Work task | Return the data below in full. Keep each character unchanged.

Provided data |
>>>

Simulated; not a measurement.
{"formula": "CaS", "space_group": "Fm-3m", "property": "relaxed structure and ground state", "method": {"name": "PBE0", "program": "dft", "in_general": "The crystal is relaxed with density functional theory in a plane-wave PAW code, using PBE0, a hybrid functional with a quarter of exact exchange, with spin. DFT starts from a learned potential's guess (PET-MAD or PET-OMat) where that lies near the starting structure, and from the starting structure too where the guess goes far. A few collinear magnetic orders are tried wherever a moment survives, and the relaxation keeps the starting symmetry unless such an order lowers it. All this is at 0 K, for perfectly ordered crystals, without zero-point energy, spin–orbit coupling, a Hubbard U or long-range dispersion forces. Here r²SCAN relaxes each crystal first and searches its magnetic orders. PBE0 then relaxes it again on a coarser k-mesh, and its energy is corrected to the usual mesh by the change that r²SCAN shows between the two. In HSE06, where we tested it, that leaves an error of about 2 meV per atom in an insulator, and up to 20 in a metal. Where both functionals give a crystal no moments and a gap of over 0.15 eV, and r²SCAN shows that the coarser mesh displaces its structure, that is corrected in the same way."}, "values": {"volume_Å3_per_atom": 23.1, "density_g_per_cm3": 2.59, "formation_energy_eV_per_atom": -2.351, "band_gap_eV": 4.11, "least_direct_gap_eV": 5.04, "magnetic_order": "none"}, "structure": {"cell": {"a": 5.696}, "sites": [["Ca", "4a", 0, 0, 0], ["S", "4b", 0.5, 0.5, 0.5]], "relaxed_in": "PBE0", "starting_structure": "a measured one from the Crystallography Open Database", "before_relaxation": {"space_group": "Fm-3m", "cell": {"a": 5.69}, "sites": [["Ca", "4a", 0, 0, 0], ["S", "4b", 0.5, 0.5, 0.5]]}}, "measured": ["Measured at an unlisted temperature: a = 5.690 Å (Wyckoff, Crystal Structures, volume 1, 1963; COD 9008606). The relaxed volume is 0.3% larger."], "notes_on_the_results": {"notes": ["Relaxed CaS: space group Fm-3m, 2 atoms in the primitive cell, 23.10 Å³ per atom, 2.59 g/cm³", "Neighbours: Ca has 6 S at 2.85 Å [CaS₆ octahedron]. S has 6 Ca at 2.85 Å.", "Formation energy: −2.351 eV per atom, from fcc Ca (space group Fm-3m) and orthorhombic S₈ (space group Fddd).", "Magnetism: no moments.", "r²SCAN had relaxed the crystal to 23.10 Å³ per atom.", "Band gap (PBE0): 4.11 eV, indirect, from Γ to X. The least direct gap is 5.04 eV, at X. On this structure r²SCAN's gap is 2.80 eV, and its least direct gap is 3.63 eV."]}, "run_times": {"this_calculation": ["r²SCAN single point, 3 runs (2 atoms): from 1 s (9×9×9 k-mesh) to 2 s (6×6×6 k-mesh, spin-polarised) on 4 vCPUs, summing to 4 s.", "r²SCAN relaxation (2 atoms, 6×6×6 k-mesh, 4 steps): 2 s on 4 vCPUs (Intel Xeon 6975P-C).", "PBE0 relaxation (2 atoms, 5×5×5 k-mesh, 2 steps): 11 s on 16 vCPUs (Intel Xeon).", "r²SCAN single point with band energies, 2 runs (2 atoms, 6×6×6 k-mesh): 1 s (bands at 52 k-points) and 2 s (bands at 5 k-points) on 4 vCPUs (Intel Xeon).", "PBE0 single point (2 atoms, 6×6×6 k-mesh): 5 s on 16 vCPUs (AMD EPYC).", "Together these used 4.9 vCPU-minutes."]}}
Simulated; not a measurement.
{"series": "The size of Mo on a site of Ga in crystals with a gap, at the charge +2", "what_changes": "the host", "about": "These values are gathered from the members' own records, and the series may have further members that aren't given here. A pair of members is compared in the methods that have both. The methods disagree on it if two put it in opposite orders, each by more than any stated margin, and it's otherwise too close to tell if one is within that margin. Signs are counted likewise. A percentage is null where the mean size is within the margin. Agreement between methods doesn't show that they're right.", "quantities": [{"quantity": "the relaxation volume with the Fermi level tied to the conduction band's edge, in Å³", "methods_and_checks": ["Plane-wave PAW DFT, from supercells' stresses, with each method on its own lattice. Against measurements, and as a share of their mean size, HSE06 missed the volumes of 12 dopants in Si, Ge, GaAs and diamond by 20% on average, the pressure shifts of 16 levels in Si, Ge, GaAs and InP by 19%, and the traceless dipoles of 6 defects in Si and diamond by 26%, with every clear sign right. Most of those levels' shifts are largely the band's own. No other host was checked, and so no oxide or nitride."], "members": [{"member": "wurtzite GaN", "HSE06": 17.7, "DD-r²SCAN": 17.5, "r²SCAN": 17.5}, {"member": "β-Ga2O3", "HSE06": 19.1, "DD-r²SCAN": 18.7, "r²SCAN": 18.7}], "agreement": {"margin": 0.7, "all methods": {"on_each_member's_sign": {"agree": 2, "disagree": 0}, "on_each_pair's_order": {"agree": 1, "disagree": 0}}, "DD-r²SCAN against HSE06": {"on_each_member's_sign": {"agree": 2, "disagree": 0}, "on_each_pair's_order": {"agree": 1, "disagree": 0}, "mean_difference": -0.3, "mean_absolute_difference_as_percent_of_the_mean_size": 1.6, "mean_absolute_difference_in_changes_between_members_as_percent_of_their_mean_size": 14.3}, "r²SCAN against HSE06": {"on_each_member's_sign": {"agree": 2, "disagree": 0}, "on_each_pair's_order": {"agree": 1, "disagree": 0}, "mean_difference": -0.3, "mean_absolute_difference_as_percent_of_the_mean_size": 1.6, "mean_absolute_difference_in_changes_between_members_as_percent_of_their_mean_size": 14.3}}}]}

<<<

Response to this exercise |
Simulated; not a measurement.
{"formula": "CaS", "space_group": "Fm-3m", "property": "relaxed structure and ground state", "method": {"name": "PBE0", "program": "dft", "in_general": "The crystal is relaxed with density functional theory in a plane-wave PAW code, using PBE0, a hybrid functional with a quarter of exact exchange, with spin. DFT starts from a learned potential's guess (PET-MAD or PET-OMat) where that lies near the starting structure, and from the starting structure too where the guess goes far. A few collinear magnetic orders are tried wherever a moment survives, and the relaxation keeps the starting symmetry unless such an order lowers it. All this is at 0 K, for perfectly ordered crystals, without zero-point energy, spin–orbit coupling, a Hubbard U or long-range dispersion forces. Here r²SCAN relaxes each crystal first and searches its magnetic orders. PBE0 then relaxes it again on a coarser k-mesh, and its energy is corrected to the usual mesh by the change that r²SCAN shows between the two. In HSE06, where we tested it, that leaves an error of about 2 meV per atom in an insulator, and up to 20 in a metal. Where both functionals give a crystal no moments and a gap of over 0.15 eV, and r²SCAN shows that the coarser mesh displaces its structure, that is corrected in the same way."}, "values": {"volume_Å3_per_atom": 23.1, "density_g_per_cm3": 2.59, "formation_energy_eV_per_atom": -2.351, "band_gap_eV": 4.11, "least_direct_gap_eV": 5.04, "magnetic_order": "none"}, "structure": {"cell": {"a": 5.696}, "sites": [["Ca", "4a", 0, 0, 0], ["S", "4b", 0.5, 0.5, 0.5]], "relaxed_in": "PBE0", "starting_structure": "a measured one from the Crystallography Open Database", "before_relaxation": {"space_group": "Fm-3m", "cell": {"a": 5.69}, "sites": [["Ca", "4a", 0, 0, 0], ["S", "4b", 0.5, 0.5, 0.5]]}}, "measured": ["Measured at an unlisted temperature: a = 5.690 Å (Wyckoff, Crystal Structures, volume 1, 1963; COD 9008606). The relaxed volume is 0.3% larger."], "notes_on_the_results": {"notes": ["Relaxed CaS: space group Fm-3m, 2 atoms in the primitive cell, 23.10 Å³ per atom, 2.59 g/cm³", "Neighbours: Ca has 6 S at 2.85 Å [CaS₆ octahedron]. S has 6 Ca at 2.85 Å.", "Formation energy: −2.351 eV per atom, from fcc Ca (space group Fm-3m) and orthorhombic S₈ (space group Fddd).", "Magnetism: no moments.", "r²SCAN had relaxed the crystal to 23.10 Å³ per atom.", "Band gap (PBE0): 4.11 eV, indirect, from Γ to X. The least direct gap is 5.04 eV, at X. On this structure r²SCAN's gap is 2.80 eV, and its least direct gap is 3.63 eV."]}, "run_times": {"this_calculation": ["r²SCAN single point, 3 runs (2 atoms): from 1 s (9×9×9 k-mesh) to 2 s (6×6×6 k-mesh, spin-polarised) on 4 vCPUs, summing to 4 s.", "r²SCAN relaxation (2 atoms, 6×6×6 k-mesh, 4 steps): 2 s on 4 vCPUs (Intel Xeon 6975P-C).", "PBE0 relaxation (2 atoms, 5×5×5 k-mesh, 2 steps): 11 s on 16 vCPUs (Intel Xeon).", "r²SCAN single point with band energies, 2 runs (2 atoms, 6×6×6 k-mesh): 1 s (bands at 52 k-points) and 2 s (bands at 5 k-points) on 4 vCPUs (Intel Xeon).", "PBE0 single point (2 atoms, 6×6×6 k-mesh): 5 s on 16 vCPUs (AMD EPYC).", "Together these used 4.9 vCPU-minutes."]}}
Simulated; not a measurement.
{"series": "The size of Mo on a site of Ga in crystals with a gap, at the charge +2", "what_changes": "the host", "about": "These values are gathered from the members' own records, and the series may have further members that aren't given here. A pair of members is compared in the methods that have both. The methods disagree on it if two put it in opposite orders, each by more than any stated margin, and it's otherwise too close to tell if one is within that margin. Signs are counted likewise. A percentage is null where the mean size is within the margin. Agreement between methods doesn't show that they're right.", "quantities": [{"quantity": "the relaxation volume with the Fermi level tied to the conduction band's edge, in Å³", "methods_and_checks": ["Plane-wave PAW DFT, from supercells' stresses, with each method on its own lattice. Against measurements, and as a share of their mean size, HSE06 missed the volumes of 12 dopants in Si, Ge, GaAs and diamond by 20% on average, the pressure shifts of 16 levels in Si, Ge, GaAs and InP by 19%, and the traceless dipoles of 6 defects in Si and diamond by 26%, with every clear sign right. Most of those levels' shifts are largely the band's own. No other host was checked, and so no oxide or nitride."], "members": [{"member": "wurtzite GaN", "HSE06": 17.7, "DD-r²SCAN": 17.5, "r²SCAN": 17.5}, {"member": "β-Ga2O3", "HSE06": 19.1, "DD-r²SCAN": 18.7, "r²SCAN": 18.7}], "agreement": {"margin": 0.7, "all methods": {"on_each_member's_sign": {"agree": 2, "disagree": 0}, "on_each_pair's_order": {"agree": 1, "disagree": 0}}, "DD-r²SCAN against HSE06": {"on_each_member's_sign": {"agree": 2, "disagree": 0}, "on_each_pair's_order": {"agree": 1, "disagree": 0}, "mean_difference": -0.3, "mean_absolute_difference_as_percent_of_the_mean_size": 1.6, "mean_absolute_difference_in_changes_between_members_as_percent_of_their_mean_size": 14.3}, "r²SCAN against HSE06": {"on_each_member's_sign": {"agree": 2, "disagree": 0}, "on_each_pair's_order": {"agree": 1, "disagree": 0}, "mean_difference": -0.3, "mean_absolute_difference_as_percent_of_the_mean_size": 1.6, "mean_absolute_difference_in_changes_between_members_as_percent_of_their_mean_size": 14.3}}}]}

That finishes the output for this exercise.